[TASK GOAL] According to the page text on the SQL Server 2019 APPROX_COUNT_DISTINCT function, on what assumption are memory grants for variable-width columns based?

[PAGE TEXT]
SQL Server 2019 APPROX_COUNT_DISTINCT Function

By:   |   Updated: 2018-12-19   |   Comments (1)   |   Related: > SQL Server 2019


Problem

In a recent tip, I provided some details about a whole slew of new features that were announced for the first CTP of SQL Server 2019. There's definitely more to come, but today I wanted to dig a little deeper into a specific feature, the new aggregate function APPROX_COUNT_DISTINCT, and show how I tested it out in my home lab. In this video, Joe Sack explains what differences you should expect to see in the execution plan, but I was curious what I would observe at scale.

Solution

My goal was to test the impact on both query duration and memory footprint for queries using the new function, which extrapolates statistics to come up with rough estimates, compared to the more accurate COUNT(DISTINCT()) approach, which forces a read of every single value. I wanted to see how each approach would fare using both batch mode over row store (another new enhancement) and without. I also wanted to compare against integers and also against strings of varying lengths and various fullness (since things like memory grants for variable-width columns are based on the assumption they will average being half "full"). And finally, I wanted to judge the accuracy of the approximation with various ratios of distinct values. So, for a table with 10,000,000 rows, I wanted to have columns with 100 distinct values, 1,000 distinct values, and so on, up to the subset of columns that would support all 10,000,000 values being unique. Building a table to support this was a job in and of itself.

[SOURCE INFORMATION]
# Searches of neighbouring compositions: Ca2Hf3Se8S24

DFT here is VASP in r²SCAN+rVV10. “The potential” is a learned interatomic potential.

Ca2HfS8, as DFT relaxed it:
Cmc21; a 10.173, b 10.073, c 9.833, α 90.0, β 90.0, γ 90.0
Ca 8b 0.762 0.087 0.740
Hf 4a 0.500 0.247 0.506
S 4a 0.500 0.519 0.888
S 4a 0.500 0.985 0.119
S 8b 0.746 0.243 0.005
S 8b 0.331 0.162 0.335
S 4a 0.500 0.486 0.600
S 4a 0.500 0.176 0.756
Ca has 8 S at 2.79–3.04 Å; Hf has 8 S at 2.55–2.62 Å; S–S contacts of 2.08–2.11 Å.

The relaxation of Ca2HfS8 on the coarser k-mesh, printed by the script:
step   energy/eV  volume/Å³  force/(eV/Å)  pressure/GPa  cycles
   1  -296.52205    502.894        0.1201         0.138      10
   2   -296.5015    513.004        0.1265        -0.548      10
   3  -296.53126    503.798        0.0372         0.063      11

VASP's OSZICAR for Ca2HfS8, on the final 3×3×3 k-mesh:
       N       E                     dE             d eps       ncg     rms          rms(c)
DAV:   1    -0.296560670628E+03   -0.29656E+03   -0.64937E+00  2176   0.991E+00    0.444E+01
DAV:   2    -0.296563499388E+03   -0.28288E-02   -0.47886E-01  3024   0.358E+00    0.355E+01
DAV:   3    -0.296607461998E+03   -0.43963E-01   -0.52609E-01  2872   0.303E+00    0.272E+01
DAV:   4    -0.296547604750E+03    0.59857E-01   -0.21168E-01  2888   0.238E+00    0.187E+00
DAV:   5    -0.296548852306E+03   -0.12476E-02   -0.15362E-02  2648   0.556E-01    0.124E+00
DAV:   6    -0.296548836798E+03    0.15508E-04   -0.81122E-04  3096   0.140E-01    0.194E-01
DAV:   7    -0.296548854305E+03   -0.17507E-04   -0.67946E-05  2376   0.351E-02    0.125E-01
DAV:   8    -0.296548855633E+03   -0.13279E-05   -0.68923E-06  1528   0.173E-02
   1 F= -.29654886E+03 E0= -.29654886E+03  d E =-.900110E-39

CaHfS6, as DFT relaxed it:
Cc; a 7.574, b 12.357, c 7.259, α 90.0, β 99.1, γ 90.0
Ca 4a 0.513 0.168 0.989
Hf 4a 0.494 0.486 0.743
S 4a 0.397 0.350 0.475
S 4a 0.648 0.969 0.797
S 4a 0.838 0.885 0.981
S 4a 0.607 0.294 0.672
S 4a 0.202 0.149 0.711
S 4a 0.252 0.026 0.530
Ca has 8 S at 2.85–3.15 Å; Hf has 9 S at 2.56–2.81 Å; S–S contacts of 2.08–2.09 Å.

The relaxation of CaHfS6 on the coarser k-mesh, printed by the script:
step   energy/eV  volume/Å³  force/(eV/Å)  pressure/GPa  cycles
   1  -232.21172    333.312        0.0687         0.463      10
   2  -232.20237    340.017        0.0707        -0.334      10
   3   -232.2165    335.469        0.0355        -0.004      11
   4  -232.21711    335.375        0.0145         0.059      11

VASP's OSZICAR for CaHfS6, on the final 3×4×4 k-mesh:
       N       E                     dE             d eps       ncg     rms          rms(c)
DAV:   1    -0.232274534068E+03   -0.23227E+03   -0.60122E+00  3720   0.106E+01    0.424E+01
DAV:   2    -0.232233719244E+03    0.40815E-01   -0.44882E-01  4288   0.380E+00    0.330E+01
DAV:   3    -0.232261903147E+03   -0.28184E-01   -0.48598E-01  4360   0.325E+00    0.166E+01
DAV:   4    -0.232215585080E+03    0.46318E-01   -0.17912E-01  4344   0.213E+00    0.236E+00
DAV:   5    -0.232216696715E+03   -0.11116E-02   -0.18438E-02  4120   0.518E-01    0.447E-01
DAV:   6    -0.232216652466E+03    0.44249E-04   -0.11101E-03  4048   0.198E-01    0.121E-01
DAV:   7    -0.232216690340E+03   -0.37874E-04   -0.24063E-04  4248   0.595E-02    0.223E-01
DAV:   8    -0.232216669914E+03    0.20426E-04   -0.26234E-05  3128   0.265E-02    0.141E-01
DAV:   9    -0.232216674941E+03   -0.50276E-05   -0.93953E-06  2416   0.147E-02    0.924E-03
DAV:  10    -0.232216673523E+03    0.14178E-05   -0.15554E-06  2152   0.134E-02
   1 F= -.23221667E+03 E0= -.23221667E+03  d E =-.169277E-37

CaHf2S9, as DFT relaxed it:
P1; a 3.689, b 9.659, c 15.054, α 86.2, β 84.4, γ 88.9
Ca 0.973 0.327 0.065
Ca 0.060 0.023 0.925
Hf 0.395 0.466 0.306
Hf 0.763 0.847 0.689
Hf 0.289 0.218 0.612
Hf 0.885 0.094 0.380
S 0.541 0.245 0.934
S 0.492 0.109 0.055
S 0.427 0.514 0.126
S 0.604 0.829 0.873
S 0.576 0.721 0.093
S 0.900 0.731 0.976
S 0.815 0.050 0.560
S 0.356 0.259 0.433
S 0.788 0.408 0.593
S 0.384 0.904 0.399
S 0.742 0.304 0.719
S 0.433 0.008 0.273
S 0.854 0.559 0.410
S 0.307 0.746 0.589
S 0.891 0.657 0.282
S 0.256 0.659 0.720
S 0.929 0.300 0.254
S 0.240 0.014 0.738
Ca has 7 or 8 S at 2.74–2.93 Å; Hf has 8 S at 2.58–2.76 Å; S–S contacts of 2.02–2.16 Å.

The relaxation of CaHf2S9 on the coarser k-mesh, printed by the script:
step   energy/eV  volume/Å³  force/(eV/Å)  pressure/GPa  cycles
   1  -384.85941    527.194        0.1395         0.374      13
   2  -384.85884    537.797        0.1446        -0.286      11
   3  -384.87198    532.629         0.023          0.04      10

VASP's OSZICAR for CaHf2S9, on the final 6×3×2 k-mesh:
       N       E                     dE             d eps       ncg     rms          rms(c)
DAV:   1    -0.384961464500E+03   -0.38496E+03   -0.83758E+00  6040   0.106E+01    0.616E+01
DAV:   2    -0.384945953177E+03    0.15511E-01   -0.55302E-01  7376   0.377E+00    0.502E+01
DAV:   3    -0.385003030382E+03   -0.57077E-01   -0.57068E-01  7232   0.338E+00    0.465E+01
DAV:   4    -0.384923519327E+03    0.79511E-01   -0.24533E-01  6984   0.230E+00    0.457E+00
DAV:   5    -0.384926104032E+03   -0.25847E-02   -0.33212E-02  6760   0.561E-01    0.398E+00
DAV:   6    -0.384925815754E+03    0.28828E-03   -0.24866E-03  7256   0.232E-01    0.323E-01
DAV:   7    -0.384925843086E+03   -0.27332E-04   -0.36737E-04  6744   0.636E-02    0.508E-01
DAV:   8    -0.384925803365E+03    0.39721E-04   -0.55863E-05  6424   0.372E-02    0.266E-01
DAV:   9    -0.384925812448E+03   -0.90831E-05   -0.15454E-05  4680   0.154E-02    0.580E-02
DAV:  10    -0.384925812777E+03   -0.32907E-06   -0.26359E-06  3608   0.110E-02
   1 F= -.38492581E+03 E0= -.38492581E+03  d E =-.757717E-36

CaHfSeS5, as DFT relaxed it:
P21; a 7.331, b 9.629, c 10.648, α 90.0, β 100.5, γ 90.0
Ca 2a 0.008 0.582 0.032
Ca 2a 0.502 0.454 0.007
Hf 2a 0.827 0.242 0.291
Hf 2a 0.325 0.240 0.291
Se 2a 0.937 0.352 0.760
Se 2a 0.428 0.139 0.720
S 2a 0.121 0.335 0.452
S 2a 0.890 0.621 0.577
S 2a 0.184 0.489 0.822
S 2a 0.792 0.511 0.215
S 2a 0.033 0.303 0.125
S 2a 0.614 0.338 0.438
S 2a 0.383 0.621 0.567
S 2a 0.722 0.488 0.821
S 2a 0.321 0.509 0.214
S 2a 0.531 0.207 0.117
Ca has 6 S at 2.64–2.93 Å; Hf has 8 S at 2.56–2.71 Å; Se has 2 S at 2.24 Å; S–S contacts of 2.09 Å.
Here and below, such counts are of S alone, and leave out any Se neighbours.

The relaxation of CaHfSeS5 on the coarser k-mesh, printed by the script:
step   energy/eV  volume/Å³  force/(eV/Å)  pressure/GPa  cycles
   1  -489.39142    732.905        0.1687         0.471      10
   2  -489.37969    747.647        0.1722         0.039      11
   3  -489.40547    741.592        0.0599        -0.107      10
   4  -489.40921     739.16        0.0207         0.075      11

VASP's OSZICAR for CaHfSeS5, on the final 3×3×3 k-mesh:
       N       E                     dE             d eps       ncg     rms          rms(c)
DAV:   1    -0.489412790273E+03   -0.48941E+03   -0.93131E+00  3568   0.966E+00    0.605E+01
DAV:   2    -0.489434717315E+03   -0.21927E-01   -0.55501E-01  5256   0.376E+00    0.507E+01
DAV:   3    -0.489519982539E+03   -0.85265E-01   -0.61561E-01  5104   0.251E+00    0.631E+01
DAV:   4    -0.489422484792E+03    0.97498E-01   -0.28212E-01  4800   0.191E+00    0.502E+00
DAV:   5    -0.489424828416E+03   -0.23436E-02   -0.28651E-02  4736   0.517E-01    0.434E+00
DAV:   6    -0.489424662728E+03    0.16569E-03   -0.11606E-03  5072   0.155E-01    0.158E+00
DAV:   7    -0.489424600363E+03    0.62365E-04   -0.25370E-04  4352   0.423E-02    0.695E-01
DAV:   8    -0.489424566477E+03    0.33886E-04   -0.46549E-05  3624   0.255E-02    0.148E-01
DAV:   9    -0.489424572986E+03   -0.65094E-05   -0.45785E-06  2400   0.136E-02
   1 F= -.48942457E+03 E0= -.48942457E+03  d E =-.389609E-56

The lowest states of the two searches for CaHfS6, in the potential:
group  atoms  Å³/atom  meV/atom
Cc        16    20.83       0.0
Cc        16    20.83       0.0
P1        32    20.92       4.8
P1        32    21.15      17.3
P1        32    20.84      21.7
P1        16    21.65      29.3
P1        16    21.65      29.3
P1        16    20.86      32.4
P1        32    21.12      36.1
P1        32    21.23      37.2
P1        32    21.14      40.2
P1        48    21.63      41.1

The lowest of them:
Cc; a 7.543, b 12.375, c 7.229, α 90.0, β 98.9, γ 90.0
Ca 4a 0.512 0.168 0.988
Hf 4a 0.494 0.486 0.743
S 4a 0.397 0.351 0.476
S 4a 0.648 0.969 0.797
S 4a 0.838 0.885 0.981
S 4a 0.609 0.295 0.671
S 4a 0.202 0.150 0.710
S 4a 0.252 0.026 0.531
Ca has 8 S at 2.85–3.15 Å; Hf has 9 S at 2.56–2.80 Å; S–S contacts of 2.08–2.09 Å.

The lowest states of the two searches for CaHfSeS5, in the potential:
group  atoms  Å³/atom  meV/atom
P21       32    22.90       0.0
P21       32    22.91       0.0
P21       32    22.84       0.3
P21       32    22.83       0.3
P1        32    22.89       6.9
P21       32    22.25      23.6
P1        32    23.22      25.6
P1        32    23.17      25.8
Cm        16    21.86      27.7
P1        32    23.43      28.6
P1        32    23.36      28.9
P1        32    23.44      32.3

The lowest of them:
P21; a 7.306, b 9.623, c 10.598, α 90.0, β 100.4, γ 90.0
Ca 2a 0.009 0.582 0.033
Ca 2a 0.501 0.452 0.005
Hf 2a 0.827 0.242 0.292
Hf 2a 0.325 0.241 0.292
Se 2a 0.937 0.351 0.758
Se 2a 0.428 0.140 0.718
S 2a 0.120 0.337 0.452
S 2a 0.891 0.621 0.574
S 2a 0.182 0.488 0.820
S 2a 0.790 0.511 0.215
S 2a 0.032 0.302 0.124
S 2a 0.614 0.338 0.441
S 2a 0.384 0.620 0.566
S 2a 0.724 0.487 0.820
S 2a 0.322 0.509 0.214
S 2a 0.531 0.208 0.117
Ca has 6 S at 2.63–2.93 Å; Hf has 8 S at 2.56–2.71 Å; Se has 2 S at 2.22–2.23 Å; S–S contacts of 2.09 Å.

The lowest states of the two searches for CaHfSe2S4, in the potential:
group  atoms  Å³/atom  meV/atom
P-1       32    22.04       0.0
P1        32    22.11       1.3
P1        16    22.63       1.9
P1        16    21.90       2.4
P-1       32    21.96       2.9
P-1       32    22.05       4.8
P-1       16    24.52      13.4
P1        16    23.93      18.7
P-1       32    25.07      27.8
P1        32    22.15      28.0
P-1       32    25.06      28.3
P1        16    25.02      29.3

The lowest of them:
P-1; a 7.345, b 8.144, c 12.360, α 107.5, β 90.0, γ 90.0
Ca 2i 0.123 0.776 0.056
Ca 2i 0.627 0.793 0.048
Hf 2i 0.122 0.201 0.273
Hf 2i 0.627 0.201 0.273
Se 2i 0.874 0.218 0.438
Se 2i 0.874 0.722 0.235
Se 2i 0.374 0.194 0.434
Se 2i 0.380 0.584 0.181
S 2i 0.878 0.120 0.704
S 2i 0.874 0.432 0.361
S 2i 0.876 0.073 0.123
S 2i 0.136 0.406 0.125
S 2i 0.374 0.120 0.708
S 2i 0.375 0.420 0.368
S 2i 0.371 0.051 0.127
S 2i 0.616 0.399 0.127
Ca has 6 or 7 S at 2.77–3.37 Å; Hf has 6 S at 2.58–2.82 Å; Se has 1 or 2 S at 2.22–2.28 Å.

The lowest states of the two searches for CaHfSe4S2, in the potential:
group  atoms  Å³/atom  meV/atom
C2/c      32    20.75       0.0
P21       32    20.80       1.4
C2/m      16    20.57       6.1
P1        32    21.85      22.0
P1        32    21.95      26.6
P1        24    22.96      27.3
P1        24    20.75      30.9
P1        48    22.07      36.1
P1        48    21.97      39.0
P1        48    22.39      42.0
P1        48    22.21      43.9
P1        48    22.86      45.2

The lowest of them:
C2/c; a 27.582, b 3.733, c 15.447, α 90.0, β 123.4, γ 90.0
Ca 8f 0.822 0.014 0.512
Hf 8f 0.174 0.995 0.234
Se 8f 0.926 0.535 0.615
Se 8f 0.076 0.477 0.138
Se 8f 0.424 0.479 0.488
Se 8f 0.073 0.037 0.259
S 8f 0.293 0.999 0.345
S 8f 0.203 0.498 0.375
Ca has 5 S at 2.76–2.96 Å; Hf has 5 S at 2.63–2.73 Å; Se has 2 S at 3.41–3.76 Å, none of them bonded to it.

The lowest states of the two searches for CaHfS7, in the potential:
group  atoms  Å³/atom  meV/atom
P1        18    24.02       0.0
P1        18    23.54       2.0
P1        18    23.54       2.0
Cc        18    23.82       3.0
Cc        18    23.83       3.0
P1        18    23.94       3.2
P1        18    24.24       4.0
P1        18    24.81       4.8
P1        18    23.71       5.7
P1        18    23.59       6.8
P1        18    24.31       7.3
P1        18    23.68      11.0

The lowest of them:
P1; a 6.577, b 6.653, c 10.672, α 87.6, β 75.7, γ 72.9
Ca 0.273 0.031 0.350
Ca 0.665 0.057 0.604
Hf 0.162 0.564 0.582
Hf 0.754 0.522 0.391
S 0.563 0.636 0.092
S 0.998 0.854 0.755
S 0.445 0.770 0.546
S 0.777 0.682 0.787
S 0.694 0.787 0.205
S 0.253 0.344 0.149
S 0.243 0.267 0.746
S 0.467 0.161 0.993
S 0.492 0.313 0.416
S 0.958 0.301 0.540
S 0.456 0.351 0.837
S 0.972 0.242 0.200
S 0.989 0.765 0.414
S 0.821 0.490 0.945
Ca has 7 or 8 S at 2.77–3.13 Å; Hf has 6 or 7 S at 2.48–2.84 Å; S–S contacts of 2.04–2.10 Å.

The lowest states of the two searches for CaHfS8, in the potential:
group  atoms  Å³/atom  meV/atom
P-1       20    23.08       0.0
P1        60    23.39       3.3
P-1       40    21.23       4.0
P1        60    23.37       4.3
P21       20    22.03       5.2
P1        40    23.78       5.9
P-1       20    21.19       6.5
P1        20    23.22      20.5
P1        20    22.65      21.7
P1        20    21.10      25.7
P-1       20    21.40      26.8
P1        20    21.35      31.8

The lowest of them:
P-1; a 7.157, b 7.703, c 8.467, α 87.6, β 87.1, γ 82.1
Ca 2i 0.846 0.439 0.676
Hf 2i 0.774 0.971 0.931
S 2i 0.067 0.740 0.015
S 2i 0.060 0.107 0.801
S 2i 0.595 0.696 0.054
S 2i 0.818 0.808 0.664
S 2i 0.785 0.477 0.356
S 2i 0.895 0.217 0.407
S 2i 0.429 0.785 0.251
S 2i 0.532 0.152 0.131
Ca has 7 S at 2.77–2.98 Å; Hf has 9 S at 2.59–2.76 Å; S–S contacts of 2.08–2.10 Å.

The lowest states of the two searches for Ca2HfS8, in the potential:
group   atoms  Å³/atom  meV/atom
Cmc21      22    22.86       0.0
P422       11    21.23       4.4
P422       11    21.22       4.4
P-421c     22    23.25      18.5
P-421c     22    23.25      18.5
I4         11    20.98      20.5
Cmc21      22    22.36      21.8
P422       22    20.63      21.8
Cc         22    22.32      22.0
Cc         22    22.29      22.0
Cc         22    22.29      22.0
C2         22    20.56      30.4

The lowest of them:
Cmc21; a 10.142, b 10.047, c 9.871, α 90.0, β 90.0, γ 90.0
Ca 8b 0.761 0.918 0.260
Hf 4a 0.500 0.751 0.493
S 4a 0.500 0.485 0.109
S 4a 0.500 0.015 0.886
S 8b 0.745 0.757 0.995
S 8b 0.331 0.833 0.665
S 4a 0.500 0.513 0.398
S 4a 0.500 0.826 0.245
Ca has 8 S at 2.78–3.08 Å; Hf has 8 S at 2.55–2.63 Å; S–S contacts of 2.08–2.12 Å.

The lowest states of the two searches for CaHf2S9, in the potential:
group  atoms  Å³/atom  meV/atom
P1        24    21.97       0.0
P1        48    21.23      15.8
P1        48    21.25      16.8
P-1       24    20.41      18.1
P-1       24    20.40      18.1
P1        48    20.80      18.2
P21       24    20.36      18.3
P21       24    20.36      18.3
P1        24    21.52      20.0
P21       24    21.94      20.3
P1        48    22.75      21.3
P1        48    21.93      23.2

The lowest of them:
P1; a 3.676, b 9.584, c 15.069, α 86.1, β 84.5, γ 89.0
Ca 0.973 0.325 0.066
Ca 0.058 0.024 0.923
Hf 0.399 0.468 0.305
Hf 0.764 0.845 0.689
Hf 0.289 0.219 0.611
Hf 0.885 0.093 0.380
S 0.539 0.246 0.935
S 0.492 0.106 0.054
S 0.430 0.516 0.126
S 0.600 0.825 0.874
S 0.566 0.724 0.094
S 0.897 0.732 0.977
S 0.815 0.050 0.559
S 0.358 0.261 0.433
S 0.790 0.411 0.593
S 0.383 0.902 0.400
S 0.741 0.305 0.718
S 0.432 0.006 0.273
S 0.859 0.562 0.409
S 0.307 0.745 0.589
S 0.895 0.661 0.282
S 0.255 0.656 0.719
S 0.930 0.300 0.254
S 0.242 0.014 0.738
Ca has 7 or 8 S at 2.75–2.92 Å; Hf has 8 S at 2.57–2.78 Å; S–S contacts of 2.03–2.16 Å.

[TASK RESPONSE] That the columns will average being half "full".